Fish cookery for copywriters

When I worked and lived in London there was a particular restaurant we used to eat at for the fish. It always tasted like it had jumped from the sea straight onto the grill and then onto our plates. (Well, it couldn’t jump onto the plate because it had just been grilled but you get my meaning.)

We were talking to the chef one day and she said, “you just have to get absolutely the best ingredients and then do the least possible to mess them up”.

Which is a bit like copywriting. Here’s what I mean.

Sourcing your ingredients

Another chef I knew used to get up at four o’clock a couple of times a week to visit the local fish market.
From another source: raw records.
Simulation summary

Calculations on the cell's unreacted Si-H bonds (9, held in place) around the step SiH4(g) → SiH3* + H* (at two bonded surface atoms (bare Ge and bare Ge)) on otherwise hydrogen-terminated Si(110) surface (slab model with a cell area of 1.3 nm²) with PBEsol Born charges (remark: not checked against measurements; rough, from few k-points) yield a summed infrared intensity of their stretches (before the step, field normal to the surface) of 66 km/mol.

With PBEsol Born charges, we obtain for the cell's unreacted Ge-H bonds (8, held in place) around the step Si2H6(g) → Si2H5* + H* (at two bonded surface atoms (bare Ge and bare Ge)) on otherwise hydrogen-terminated Ge(110) surface (slab model with a cell area of 1.4 nm²) (remark: not checked against measurements; the product may have lower forms; rough, from few k-points) a summed infrared intensity of their stretches (after the step, field normal to the surface) of 90 km/mol.

With PBEsol Born charges, we obtain for the cell's unreacted O-H bonds (3, held in place) around the step O-H* + O-SiCl3* → (O)2SiCl2* + HCl (earlier: SiCl4 binds at O-H and loses Cl as HCl) on amorphous SiO2 surface carrying 4.1 × 10¹⁴ OH/cm² (slab model with a cell area of 1.5 nm²) (remark: not checked against measurements; one small patch, and a learned potential made the glass; the product may have lower forms; rough, from few k-points) a summed infrared intensity of their stretches (after the step, field normal to the surface) of 97 km/mol.

Calculations on the cell's unreacted N-H bonds (16, held in place) around the step N-H* + Hf(NEtMe)4 → N-Hf(NEtMe)3* + HNEtMe on β-Si3N4(0001) with 6.0 NH2 and 6.0 NH per nm² (1.5 nm² cell) with PBEsol Born charges (remark: not checked against measurements; rough, from few k-points) yield a summed infrared intensity of their stretches (before the step, field normal to the surface) of 196 km/mol.

Calculations on the cell's unreacted Ge-H bonds (3, held in place) around the step Si-H* + HfCl4 → Si-HfCl3* + HCl on (2×1)-reconstructed Si0.5Ge0.5(100) surface with each dimer atom capped by a single H (slab model with a cell area of 1.2 nm²) with PBEsol Born charges (remark: not checked against measurements; one random arrangement of the alloy; rough, from few k-points) yield a summed infrared intensity of their stretches (before the step, field normal to the surface) of 77 km/mol.

With PBEsol Born charges, we obtain for the cell's unreacted Si-H bonds (7, held in place) around the step Si-H* + HfCl4 → Si-HfCl3* + HCl on 4H-SiC(0001), with one H on each top Si atom (1.0 nm² cell) (remark: not checked against measurements; rough, from few k-points) a summed infrared intensity of their stretches (before the step, field normal to the surface) of 104 km/mol.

crystal & space group & system & experiment & method & result \\
\hline
TlReO₄ (thallium perrhenate) & P2₁, #4 & - & - & r²SCAN & formation energy -1.65 eV per atom \\
NaAl5Ge & P4/nmm & wavelength: 633, thickness: 10 & - & r2SCAN+rVV10, from the optical spectrum & intraband plasma frequency 6.46 eV \\
MoO₃·H₂O & Cmc2₁, #36 & - & H2MoO4 (phase not stated): formation enthalpy -250 kcal/mol, or -1.549 eV/atom (298 K) & r2SCAN+rVV10 & formation energy -1.65 eV per atom \\
Ba2CdPtO4 & P4/mmm & - & - & r²SCAN & theoretical band gap 0.00 eV \\
Rh₃SmB₂ & P6/mmm, #191 & - & - & anisotropic Eliashberg theory in r2SCAN & anisotropic Eliashberg T_c (r2SCAN) 5.2 K \\
rhombohedral double perovskite TaBiBa₂O₆ & - & gap: HSE06, wavelength: 589, thickness: 500 & - & PBE with spin-orbit coupling, by independent particles and with the shift to HSE06's gap, at 589 nm & n(589 nm) with SOC (for ħω < direct E_g) 2.43; optical birefringence at λ = 589 nm (spin-orbit interaction included, provided ħω is below the direct bandgap) 0.019 \\
InHgMg₂ & P4/mmm, #123 & - & - & r²SCAN & atomic volume 21.6 Å³ per atom \\
ScSiTe₃ & R3̄, #148 & - & - & r2SCAN+D4 & DOS effective mass of electrons m_de 3.28 m_0; smallest splitting between the lowest and next conduction bands near the conduction band minimum 0.60 eV; lightest principal electron mass 0.53 m_0; energy separation to the next conduction band at the CBM 0.69 eV; hole density-of-states effective mass 1.50 m_0; closest approach in energy of the top valence band to the next lower band around the VBM 0.00 eV \\
GaNb₂ScB₄ & Pmmm, #47 & - & - & a learned potential, which relaxed it where DFT didn't & V (MLIP-relaxed) 11.04 Å³ per atom; MLFF formation energy at the MLFF-optimized geometry -0.700 eV per atom; energy above hull after MLIP-only relaxation 141 meV per atom \\
WSI & F4̄3m, #216 & - & - & r²SCAN & formation energy -0.51 eV per atom \\
BaAl₂S₄ (barium thioaluminate) & I422, #97 & - & - & r2SCAN+rVV10 & volumetric mass density 3.01 g/cm^3; decomposition energy ΔE_d (compound minus competing phases) 13 meV per atom; cohesive energy 4.87 eV per atom \\
BiLiS₂ & Fd3̄m, #227 & - & - & r2SCAN, of the electrons alone, at long wavelengths & refractive index n 2.923; linear birefringence 0.000 \\
Ni₂ScLuB₈ & Amm2, #38 & - & - & GGA-PBEsol & mean linear thermal expansion coefficient at 300 K (full QHA, PBEsol) 7.7 10⁻⁶/K; degree of compensation of positive thermal expansion by NTE modes at T = 300 K, calculated with PBEsol 0.0 % \\
La₂GeF₂ & P3̄m1, #164 & - & - & r2SCAN, of the electrons alone, at long wavelengths & refractive index n 3.133; linear birefringence 1.047 \\
Er₂Ge₂O₇ (erbium pyrogermanate) & C2/m, #12 & - & - & r²SCAN & formation energy -2.85 eV per atom \\
beta-silicon nitride & - & - & electronic permittivity 4 & r²SCAN & high-frequency dielectric constant ε_∞ 4.00; lowest optical phonon frequency at Γ 185 cm^-1; frequency of the highest optical mode at the Γ point (LO–TO splitting included) 1144 cm^-1 \\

Forget wholesalers or food suppliers, he wanted to buy direct. He got the best fish, which he would select individually, and the best price.

OK, so we don’t have to get up at the crack of dawn, but we do need to put in the hours researching our subject. Gathering our ingredients, in other words. Chefs know where to find the best meat, the freshest vegetables, the most unusual spices and herbs. We have to dig, too, looking for the facts about our product, our prospect and the market in which we operate.

Without the best ingredients, we can’t create the best copy.

Doing the least possible to mess them up

Eat in a second-rate restaurant, especially one overseen by a chef whose talent is exceeded by their ambition, and you’ll be treated to perfectly OK ingredients that have been ruined. Creamy sauces, rococo garnishes, too many frills and furbelows.

Having sourced our ingredients, we need to treat them carefully. No overcooking allowed and certainly no unnecessary decoration. In practical terms that means avoiding clever-clever headlines, unnecessary adjectives, superlatives and exclamation marks.

Add one brilliant touch

You don’t get your Michelin star for being merely a good griller of fish. You need to be able to produce something that delights your customers. So while you don’t mess your fillet of hake around, you might serve it with a broth of lemon, chili, garlic and fresh clams.

As a copywriter, that translates into taking your raw ingredients and confecting a powerful structure to hold them together – like a story. Or using a tone of voice so easy on the ear that your prospect is lulled by the smoothness of your copy into buying.

Presentation

The halibut is ready, the capers have been simmered in sherry vinegar. But we’re not going to send that plate out with drips of oil round the rim are we? No. We’re going to wipe it clean. And move that sprig of tarragon a couple of centimetres to the left.

Likewise, we’re going to print our copy out before we say goodbye. Proofread it. Read it aloud. Spend time adjusting that final sentence just so before we upload or sign off the proofs.

And I’m telling you this because

Copywriting is a rounded process, like cooking. You need to prepare, gathering everything you need together in one place. You need the skill and the awareness of what you’re doing to assemble the raw ingredients into a pleasing dish without ruining the flavour.

You need to add a finishing touch that lifts your copy above the mass of hackwork flying around.

And you need to present it attractively, using the best typefaces, colour combinations and graphics, not to mention checking the spelling, grammar and punctuation. Then, just then, you might get your first Michelin star.